Text section: Begin

When we were newlyweds, my husband and I liked to visit antique shops and buy old, beautifully bound books. We imagined they’d someday grace bookshelves flanking a cozy fireplace, perched there in inviting repose, waiting to be enjoyed by fresh eyes. I had only one slightly snobbish rule as we shopped: Any book we considered had to be something I might read. No matter how gorgeously gilded or skillfully stamped, no matter how many leaves of glassine paper protected the color-plate illustrations, a book couldn’t be merely for show. Whether the subject was beekeeping or Women of The Bible (a huge book by Harriet Beecher Stowe), I had to be able to see myself actually opening it. One of the ones I most clearly remembering buying was a red leather-bound copy of a book with an evocative title, EVANGELINE. It was the work of poet William Wadsworth Longfellow. I never cracked it open.
Years passed. We moved and we moved and we moved and the books came along with us. I’m sorry to say they live in boxes still and never found their cozy shelves. Not yet, anyway.
Recently, we took a vacation to Cape Breton, Nova Scotia. After we passed over the Canso Causeway, I began to notice roadside signs advertising that we were traveling on The Evangeline Trail. I did a quick search and was delighted to find that the little red book in a basement box was the tragic tale of a Acadian girl and her lost love. I bought a paperback copy at the next bookshop.
The details in Longfellow’s story of the land and the people made our drive very pleasant. We traveled through Evangeline’s green and lovely village of Grand-Pré, now home to quite a posh winery. We saw the Minas Basin and the grand height of Blomidon off in the distance. The lush fields were protected by earthen dykes, just as in the story. I could imagine Evangeline’s plight as she and her neighbors were driven off by British soldiers as their pastoral homes burned.
I won’t spoil the rest of the story. You should read it for yourself.
When we arrived in the far north of Cape Breton, not far from the Highlands National Park, I bought another local favorite, Joyce Barkhouse’s 1990 middle grade novel, PIT PONY. The book was seamed with coal-mining drama and wrapped in the warmth of a tight-knit Cape Breton community. The story of Ben, an 11 year-old boy forced to become his family’s breadwinner after an accident disables both father and brother, is reminiscent of the classic book-turned-movie HOW GREEN WAS MY VALLEY. The pony of the tale is Gem, a horse brought from Sable Island to work in the pits. Ben and Gem develop a loving relationship and come to depend on one another for their very lives.

Text section: End

▶ [What you will do]:
According to the text about old books and a vacation to Cape Breton, from what place was the horse Gem brought to work in the pits?

Data shown: Begin

Estimates, from a fitted model

# ML-estimated Poisson ratio; ML-estimated highest optical mode frequency [THz]
AlCu2Se3: 0.35, 11
Al0.8Co5.62Fe0.7W0.88: 0.28, 9.8
EuGa3.85Al0.15: 0.26, 7.5
NbC0.882B0.098 (Fm-3m): 0.22, 22
NbVGa (Im-3m): 0.27, 9.6
Cd0.19Sr0.81O: 0.26, 12
TiV2: 0.38, 9.0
Predictions of a model fitted to DFT for possibly hypothetical materials:

Crystal; Symmetry; Case; Method; E_f [eV]
ordered CdSe0.5S0.5; I-42d; neutral vacant S site, S-rich; ML-r²SCAN+rVV10; 3.04
Co2NiPdGa4; R-3m; neutral vacant Co site, Co-rich; ML-DFT (r2SCAN); -0.11
Ti7Ir6Pt3N3; Pm-3m; neutral vacant N site, N-rich; ML-DFT (r2SCAN); 1.97
Mg2InSbTe2; R3m; neutral Te vacancy, Te-rich; ML-r²SCAN+rVV10; 3.17
Ti4Ni3Rh9; Amm2; neutral vacant Ni site, Ni-rich; ML-DFT (r2SCAN); 1.86
TlCuHfSe3; Cmcm; neutral vacant Se site, Se-rich; ML-r²SCAN+rVV10; 2.82
AuSiWCa4; I222; neutral vacant Si site, Si-rich; ML-r²SCAN+rVV10; 2.53
ordered Lu3Mg1.5Zn1.5Cu3Pd; P-6m2; neutral vacant Cu site, Cu-rich; ML-DFT (r2SCAN); 0.73
PaBeAl3C4; Cm; neutral vacant Pa site, Pa-rich; ML-DFT (r2SCAN); 7.30
Ca2NiO4; Pbam; neutral vacant O site, O-rich; ML-r²SCAN+U; 1.46
double perovskite La2NiRuO6; -; neutral vacant O site, O-rich; ML-r²SCAN+U; 4.44
CaPt4P12; Im-3; neutral vacant Ca site, Ca-rich; ML-DFT (r2SCAN); 3.44
InY7O12; C2/c; neutral O vacancy, O-rich; ML-DFT (r2SCAN); 5.23
La5IrIn; P4/mmm; neutral In vacancy, In-rich; ML-DFT (r2SCAN); 2.33
BaLuHO2; P1; neutral vacant O site, O-rich; ML-DFT (r2SCAN); 6.39
SrIn2SnO6; R3; neutral vacant O site, O-rich; ML-DFT (r2SCAN); 4.25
According to ML-r2SCAN+rVV10 with HSE06 band edges, Pm-3m PbTiO3(100) on R-3m Bi2Te3(0001) has a valence offset (film less substrate) of -0.58 eV.

According to ML-HSE06, Sc₂InSe₄ (Fd3̄m, #227) has a predicted band gap of 0.00 eV.

At the ML-r2SCAN+rVV10 level, Ag2CaI4 (I-4) (remark: without LO-TO splitting) shows a highest zone-center phonon of 178 cm-1.

At the ML-r2SCAN with HSE06 band edges level, AlGaAs₂(001) with a TaRu overlayer (remark: this method failed a lab check) shows an electron barrier of 0.91 eV.

According to ML-r2SCAN+rVV10 with HSE06 band edges, Fm-3m CsH(100) on R-3 MnTiO3(01-12), fit 2 has a valence offset (film less substrate) of 0.03 eV.

According to ML-r2SCAN, the (111) surface of CsBGe2F8 (P21/m) has a surface energy of 0.12 J/m2.

According to ML-r2SCAN, Ir₂BSb (Pmmn, #59) has a bulk modulus of 197 GPa.

At the ML-r2SCAN level, melt-quenched amorphous Al₀.₉₂Si₀.₀₈OxNy (N/(N+O) = 0.46) (remark: a learned potential made the glass) shows a static dielectric constant of 9.3.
| Crystal | Symmetry | System | Theory | Remark | Result |
|---|---|---|---|---|---|
| I4/mmm Ba2PbO4(110) on P21/m ZrS3(001) | - | - | ML-r2SCAN+rVV10 with HSE06 band edges | - | VBO (Ba2PbO4 relative to ZrS3) 0.00 eV |
| Co6In2C | P4/mmm | (112) surface | ML-DFT (r2SCAN) | - | specific surface energy 1.59 J/m2 |
| TiHf2O6 | #14 | - | ML-DFT (r2SCAN) | - | electronic dielectric constant 5.12 |
| SrPO2 | #5 | - | ML-DFT (r2SCAN) | without LO-TO splitting | highest-frequency Γ mode without LO–TO splitting 951 cm⁻¹ |
| (MgO)0.798(Nb2O5)0.093(PbO)0.109 glass | - | - | ML-r2SCAN with HSE06's shift | a learned potential made the glass; this method failed a lab check | predicted E_Tauc 4.13 eV |
| amorphous Ge26In25Te41Se8 | - | - | ML-r2SCAN+rVV10 | a learned potential made the glass | tensile modulus 30.9 GPa |
| V2Mn3Al | #164 | - | ML-DFT (r2SCAN) | - | ħω_p 3.47 eV |
| Cs3UF8 | #186 | - | ML-r2SCAN+U and HSE06 | - | static dielectric constant κ 7.4 |
| Cs2PdBr4 (cesium tetrabromopalladate(II)) | #123 | (100) slab | ML-r2SCAN+rVV10 | - | specific surface energy 0.22 J/m2 |
| PtFeO2 | R-3m | - | ML-r2SCAN+U | without LO-TO splitting | highest-frequency Γ mode without LO–TO splitting 657 cm⁻¹ |
| CaAg | #62 | - | ML-DFT (r2SCAN) | - | intrinsic resistivity at 300 K 12.1 uOhm cm |
| AlGaSb (93.75% Al)–InAsP (50% P) heterointerface on AlP0.25Sb0.75(001) | - | - | ML-HSE06 + spin-orbit coupling | this method failed a lab check | VBO (Al0.9375Ga0.0625Sb relative to InAs0.5P0.5) 0.55 eV |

Mn2GaFeAg2O8 (No. 13) was studied in ML-r2SCAN, where its electron effective mass m* equals 2.25 m₀.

crystal & space group & system & theory & remark & result \\
\hline
BaS2 & I4/mcm & at 300 K & ML-r2SCAN+rVV10 & - & isotopically pure lattice thermal conductivity 3 W/(m K) \\
melt-quenched amorphous Si0.662C0.338:H (32 at.% H, 2.045 g/cm3) & - & - & ML-r2SCAN meta-GGA & a learned potential made the glass & static dielectric constant 9 \\
orthorhombic MgN2H6Br2 & Pnma & - & ML-HSE06 hybrid DFT & - & electronic permittivity 2.7 \\
trigonal ZrCr2CsO8 & P-3m1 & - & ML-HSE06 hybrid DFT & - & predicted band gap 0.0 eV \\
orthorhombic Al5Mg7Ba & Imm2 & - & ML-r2SCAN meta-GGA & - & predicted band gap 0.0 eV \\
Mn2CoIr6Ga2Ge & P-3m1 & neutral Ir vacancy, Ir-rich & ML-r2SCAN meta-GGA & - & formation energy 0.3 eV \\
hexagonal Al2Zn2S5 & P6_3mc & - & ML-r2SCAN+rVV10 & - & shear modulus 31 GPa \\
Ra(BF4)2 & C2/m & (30-1) surface, from the bulk band edges & ML-HSE06 hybrid DFT & - & ionization potential 11.2 eV \\
cubic AgAc & Pm-3m & (211) slab & ML-r2SCAN meta-GGA & - & surface energy 0.8 J/m² \\
interface of β-Al0.25In0.5Ga1.25O3 with β-In0.25Al0.75GaO3, coherently strained to (−201)-oriented β-AlIn0.25Ga0.75O3 & - & - & an ML model of a dielectric-dependent hybrid + SOC & this method failed a lab check & electron barrier from the first layer into the second 0.6 eV \\
TiO2-terminated BaTiO3(001) covered by Fe(110) & - & - & ML-r2SCAN+rVV10 with HSE06 band edges & - & electron barrier 0.0 eV \\
Cs2ZnPb & Cmcm & (100) surface & ML-r2SCAN+rVV10 & - & ionization potential 1.5 eV \\
YbSi2(11-21) (P6/mmm)/ScPO4(110) (I4_1/amd) stack & - & - & ML-r2SCAN+rVV10 with HSE06 band edges & this method failed a lab check & electron barrier 1.5 eV \\
Ti2N on diamond(111) & - & - & ML-r2SCAN meta-GGA & - & interface energy 3.2 J/m² \\
melt-quenched amorphous Ga–Si–As–Se (13 at.% Ga, 21 at.% Si, 18 at.% As and 48 at.% Se) & - & - & ML-r2SCAN+D3 & a learned potential made the glass & predicted gap without tail states 1.9 eV \\
interface of Zn0.25Mg0.75S0.75Se0.25 with Ga0.875Al0.125As, coherently strained to (001)-oriented InP & - & - & ML-HSE06 + SOC & this method failed a lab check & electron barrier from the first layer into the second -0.6 eV \\
tetragonal ReCs2Br2Cl4 & I4/mmm & - & ML-r2SCAN+rVV10 & - & mean electron effective mass 5 electron masses \\
tetragonal AlYSb & P4/nmm & - & ML-r2SCAN meta-GGA & - & predicted band gap 0.0 eV \\
interface of Ga0.75In0.25P with AlP, coherently strained to (001)-oriented GaAs & - & - & ML-HSE06 + SOC & this method failed a lab check & electron barrier from the first layer into the second -0.5 eV \\
monoclinic V9Hf3GeB3C4 & C2/m & - & ML-r2SCAN meta-GGA & - & formation energy -0.7 eV per atom \\
orthorhombic CuBi2KS4 & Cmc2_1 & (130) slab & ML-r2SCAN+rVV10 & - & ionization potential 4.3 eV \\
monoclinic Pd2Zr13HfBa3S26 & P2_1/m & - & ML-r2SCAN meta-GGA & - & plasma frequency 1.3 eV \\
monoclinic K2Na3Si5Ag5Te15 & Cc & - & ML-r2SCAN meta-GGA & - & predicted band gap 1.4 eV \\
MgGa2O4 & P-3m1 & (0001) surface & ML-r2SCAN meta-GGA & - & ionization potential 6.6 eV \\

Data shown: End

▶ [The answer]:
Sable Island